Women suffering as land disputes rage on in Cambodia

Women suffering as land disputes rage on in Cambodia

New research shows 80 percent of respondents fear eviction, nearly half have considered ending their lives

By Lauren Crothers

PHNOM PENH, Cambodia (AA) – Nearly half of the women embroiled in land disputes in Cambodia have considered ending their lives, and 61 percent said incidents of domestic violence increased after such land conflicts began, according to new research.

A report released Tuesday by the Cambodian Centre for Human Rights (CHHR) found that while some women felt compelled to take up activism in order to protect their homes and families, that activism also made them vulnerable to instability in the home.

At least 700,000 people in Cambodia are estimated to have been negatively impacted by land disputes, with many of these arising on the back of economic land concessions given out to companies and developers.

For the most part, Cambodian society toes a traditionally binary gender line; women are expected to carry out “duties that can only be performed where there is a security of tenure, such as providing shelter and food for the family”.

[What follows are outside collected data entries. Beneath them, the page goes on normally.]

Calculated properties

ZrSe2Br2 (C2/m) by r2SCAN with spin–orbit coupling => valence spin splitting 0.00 meV, valence spin splitting coefficient α 0.00 eV Å, conduction spin splitting 0.00 meV, conduction spin splitting coefficient α 0.00 eV Å
Fe4Ni7Cu (P-1) by r2SCAN => magnetisation 1.45 T, spin polarisation at Fermi level -60 %
C6H10N4O4 (P-1) by r2SCAN+rVV10 => electrons per atom (filled shells, N 2p) 3.4, band centre from the valence band top (filled shells, N 2p) -5.48 eV
Tl6CdF8 (R-3) by r2SCAN => distance to the next valence band 0.24 eV
NiZrHf (Ima2) by r2SCAN => volume 18 Å³ per atom
TaHf2N4 (Fd-3m) by r2SCAN => interband ε2 (0.5 eV) 16, interband ε2 (0.75 eV) 11, interband ε2 (1 eV) 4.6, interband ε2 (1.25 eV) 1.7, interband ε2 (1.5 eV) 2.0, interband ε2 (2 eV) 1.4
C15H10CdO6 (P2/c) by r2SCAN+rVV10 => electrons per atom (filled shells, O 2p) 4.8, band centre from the valence band top (filled shells, O 2p) -3.50 eV
MnN2F4 (C2/m) by r2SCAN+U+rVV10 => net magnetic moment 0.4 μB per atom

When CaNiPt2 (space group R-3m) is calculated with DFT-r2SCAN, the plasma frequency is 3.55 eV, the rms Fermi velocity is 3.78 ×10⁵ m/s, the resistivity times mean free path is 15.7 ×10⁻¹⁶ Ω m², the lowest plasma frequency is 2.40 eV, the highest plasma frequency is 4.01 eV and the resistivity times mean free path along best axis is 12.8 ×10⁻¹⁶ Ω m².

First-principles data

Within RPBE//rev-vdW-DF2, CN/t-WSi2(112), Si-terminated surface (supercell area of 1.24 nm²) (remark: not checked against measurements; the surface itself rearranges; may be far too high, as forms that rebuild the surface were set aside) is found to have a mean formation energy per adsorbate (11.3 per nm², against CH4(g), NH3(g) and H2(g)) of 3.30 eV and a mean formation energy per adsorbate (12.9 per nm², against CH4(g), NH3(g) and H2(g)) of 3.32 eV.
Within r2SCAN+rVV10//rev-vdW-DF2, Cl adatom overlayer on Rh(111) (supercell area of 1.01 nm²) (remark: the slab's lower magnetic state isn't used) is found to have a mean formation energy per adsorbate (1.0 per nm², against Cl2(g)) of -2.50 eV, a mean formation energy per adsorbate (3.0 per nm², against Cl2(g)) of -2.49 eV, a mean formation energy per adsorbate (4.0 per nm², against Cl2(g)) of -2.48 eV, a mean formation energy per adsorbate (6.0 per nm², against Cl2(g)) of -2.35 eV, a mean formation energy per adsorbate (7.0 per nm², against Cl2(g)) of -2.27 eV and a mean formation energy per adsorbate (7.9 per nm², against Cl2(g)) of -2.15 eV.
δ-Ni2Si(100) slab (cell axes b < a < c) with Ni termination and a CH3C adsorbate layer (supercell area of 1.05 nm²) was studied in rev-vdW-DF2 (remark: not checked against measurements; lies above a mixture of thinner and denser layers in rev-vdW-DF2), where its mean formation energy per adsorbate (3.8 per nm², against CH4(g) and H2(g)) equals 2.34 eV and its mean formation energy per adsorbate (6.7 per nm², against CH4(g) and H2(g)) equals 2.41 eV.
N(CH3)2 adsorbed on W(110) (supercell area of 1.14 nm²) was studied in r2SCAN+rVV10//rev-vdW-DF2 (remark: a forced packing, past saturation), where its mean formation energy per adsorbate (6.1 per nm², against CH4(g), NH3(g) and H2(g)) equals 1.40 eV and its mean formation energy per adsorbate (7.0 per nm², against CH4(g), NH3(g) and H2(g)) equals 2.04 eV.
Within RPBE//rev-vdW-DF2, an adlayer of OH on Si-terminated TaSi2(10-12) (1.53 nm² cell) (remark: not checked against measurements) is found to have a mean formation energy per adsorbate (0.7 per nm², against H2O(g) and H2(g)) of -0.73 eV and a mean formation energy per adsorbate (2.0 per nm², against H2O(g) and H2(g)) of -0.74 eV.
Within r2SCAN+rVV10//rev-vdW-DF2, CH3O adsorbed on Pt(111) (supercell area of 1.29 nm²) is found to have a mean formation energy per adsorbate (0.8 per nm², against CH4(g), H2O(g) and H2(g)) of 1.42 eV, a mean formation energy per adsorbate (3.1 per nm², against CH4(g), H2O(g) and H2(g)) of 1.54 eV, a mean formation energy per adsorbate (4.7 per nm², against CH4(g), H2O(g) and H2(g)) of 1.54 eV, a mean formation energy per adsorbate (6.2 per nm², against CH4(g), H2O(g) and H2(g)) of 1.58 eV, a mean formation energy per adsorbate (7.8 per nm², against CH4(g), H2O(g) and H2(g)) of 1.63 eV and a mean formation energy per adsorbate (8.6 per nm², against CH4(g), H2O(g) and H2(g)) of 1.73 eV.
an adlayer of CHC on Si-terminated Mo3Si(110) (1.35 nm² cell) was studied in rev-vdW-DF2 (remark: not checked against measurements; the surface itself rearranges; at best metastable in rev-vdW-DF2; a forced packing, past saturation), where its mean formation energy per adsorbate (12.6 per nm², against CH4(g) and H2(g)) equals 3.61 eV and its mean formation energy per adsorbate (13.3 per nm², against CH4(g) and H2(g)) equals 4.10 eV.
an adlayer of RuCp on Ru(0001) (supercell area of 1.59 nm²) was studied in rev-vdW-DF2 (remark: not checked against measurements; a forced packing, past saturation), where its mean formation energy per adsorbate (5.0 per nm², against Ru(s), CH4(g) and H2(g)) equals 5.81 eV.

But where that security is threatened, the psychological impacts can be “alarming”, CHHR found.

“[Ninety-eight] percent of women reported that their mental health had been affected as a result of the land conflict; a staggering 46.2 percent of women had considered ending their own life; and 18.1 percent had attempted suicide.

Moreover, 35 percent of women responded that they still harboured suicidal thoughts,” CCHR said.

With that security, research has shown increases in household income, shared decision-making and reductions in cases of domestic violence.

But when researchers spoke to 612 women across Cambodia, they found that 52 percent of respondents felt their tenure was insecure.

Eighty percent fear eviction and 89 percent of those already evicted were not given proper notice or compensation.

In Phnom Penh, one of the most prominent land-conflict communities is Boeung Kak, where around 3,000 families were evicted en masse and a huge lake filled in in 2008 to make way for a large-scale mixed residential-commercial project that has yet to take shape.

A small group of women have emerged at the forefront of the activism in that community, but their refusal to stop protesting has seen a number of them targeted by the courts.

Just last week, four of the women were convicted over a five-year-old protest. One of them is already in jail awaiting trial on a separate protesting charge.

Officials at the Ministry of Women’s Affairs could not be reached Wednesday.